In subsequent weeks other races have been cancelled or postponed, and the 2020 season is now expected to begin with no spectators in Austria in July.
“I think it really, really was a shock to the system,” Hamilton said in a Mercedes video interview.
“Obviously on that Thursday I commented my opinion as to whether or not we should have been there, and to wake up the next day with the excitement that I’m going to be getting in the car, and then to hear that we’re not going to be going to the track, it was very, very surreal.
“We weren’t quite sure what was going to happen, and then you miss practice one, and the practice two went, and qualifying went. But I stayed there through the weekend.”
Hamilton said it was particularly difficult as he felt he was better prepared than ever.
“Every year I know how to get straight into the zone, I know what preparation means, I know how to be there and ready for the first race, so that we start off better than ever.
“Each year you’re refining it a little bit, to make sure you arrive even better, and start on the right foot.
“And we didn’t get to race. It was definitely a difficult few days, and then following on that from that having something that you love so much, not taken away from you, but it’s not happening at the moment. I miss driving.”
While expressing frustration at potentially racing in front of empty grandstands, Hamilton has been encouraged by fans who want to see the sport return, even if only on TV.

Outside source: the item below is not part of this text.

Computed values

When PdNiGeSi [Pmc2_1] (+2.4% uniaxial strain along [100]) is calculated with DFT-PBE, the density of states within about 0.2 eV of the Fermi level is 0.240 states/eV per atom. When PbSi2CGe2 [Cm] is calculated with DFT-r2SCAN (remark: doubtful), the density of states within about 0.2 eV of the Fermi level is 0.307 states/eV per atom. When IrNiGe2 [P2_1/m] is calculated with DFT (LDA), the density of states within about 0.2 eV of the Fermi level is 0.282 states/eV per atom. Experiment gives ZrFe2 (Fd-3m) an ordered moment of 1.56 μB (MgCu2 type, for Fe). We ran DFT-PBEsol on C15 ZrFe2 [Fd-3m] and found that its density of states within about 0.2 eV of the Fermi level is 0.854 states/eV per atom, its spin polarisation near the Fermi level is -14.40 % and its largest spin moment on one atom is 1.739 μB. When YRe2SiC [Cmcm] (+2% biaxial strain in the (001) plane, other dimensions held) is calculated with DFT-PBE, the density of states within about 0.2 eV of the Fermi level is 0.486 states/eV per atom and the mean in-plane stress, positive in tension is 8.455 GPa. When WMoRu2Co4 [Amm2] (+1% biaxial strain in the (001) plane) is calculated with DFT-PBEsol, the density of states within about 0.2 eV of the Fermi level is 0.827 states/eV per atom, the energy relative to the unstrained cell is 4.482 meV/atom and the mean in-plane stress, positive in tension is 6.012 GPa. We ran DFT-PBE on Sn2HfRuO6 [Fm-3m] (on the lattice of Pb2HfRuO6) and found that its density of states within about 0.2 eV of the Fermi level is 0.626 states/eV per atom. We ran DFT-PBE on Ga5PAs2Sb2 [R3m] (at 4.5 GPa) (remark: doubtful) and found that its density of states within about 0.2 eV of the Fermi level is 0.024 states/eV per atom. When rutile VO2 [P42/mnm] is calculated with PW91, the density of states within about 0.2 eV of the Fermi level is 0.507 states/eV per atom, the spin polarisation near the Fermi level is 99.62 % and the largest spin moment on one atom is 1.066 μB. When NiAuSn8 [C222] is calculated with PW91, the density of states within about 0.2 eV of the Fermi level is 0.437 states/eV per atom. When gray antimony (Sb) (-1.5% uniaxial strain along [1-100]) is calculated with DFT-r2SCAN (remark: doubtful), the density of states within about 0.2 eV of the Fermi level is 0.067 states/eV per atom. We ran DFT-r2SCAN on Sc2C [P-3m1] and found that its density of states within about 0.2 eV of the Fermi level is 0.753 states/eV per atom and its mean Fermi velocity is 2.239 10⁵ m/s.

“Around the world, all the races we go to, the more fans are there, the more atmosphere we have,” he said. “That’s why you have places like Silverstone and Monza.

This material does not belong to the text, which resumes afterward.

DFT results

We ran GW (G₀W₀@LDA) on YScAlN3 [P3m1] and found that its calculated smallest direct gap is 2.373 eV.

“So it’s going to be very empty. What’s great is I’m getting messages from people around the world who are struggling during this period because they’re not getting to watch sports, and it just shows how significant sport is in people’s lives. It brings us all together, and it’s so exciting and captivating.

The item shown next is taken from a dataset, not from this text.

DFT results

According to GGA-PBEsol, ordered In0.5Al0.5Sb (P3m1) (under biaxial strain of -0.5% in the (0001) plane) has a harmonic average of the effective mass of holes over crystal directions of 0.087 mₑ, an energy relative to the unstrained structure of 0.696 meV atom⁻¹ and a direction-averaged in-plane stress σip (positive for tension) of -0.524 GPa.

“I don’t know how exciting it’s going to be for people watching on TV, but it’s going to be better than nothing.
"But for us it’s going to be like a test day, probably even worse than a test day, in the sense that on a test day there aren’t a huge amount of people that come to watch, but there are still some, whereas here you’re going to have nobody in the crowd, and you’re just going to see empty seats as you’re driving round.
“But racing is racing. I don’t think any of us have truly had time to unleash the potential of our cars. So I’m excited to get back in, I really, really do miss it.”
Hamilton insisted that the enforced break had its positives.
“It’s a blessing on one side because it gives you more appreciation for the things that you love and the things that you do, and this has given me more energy and determination and inspiration to keep delivering and keep working with this great team, so I’m excited.”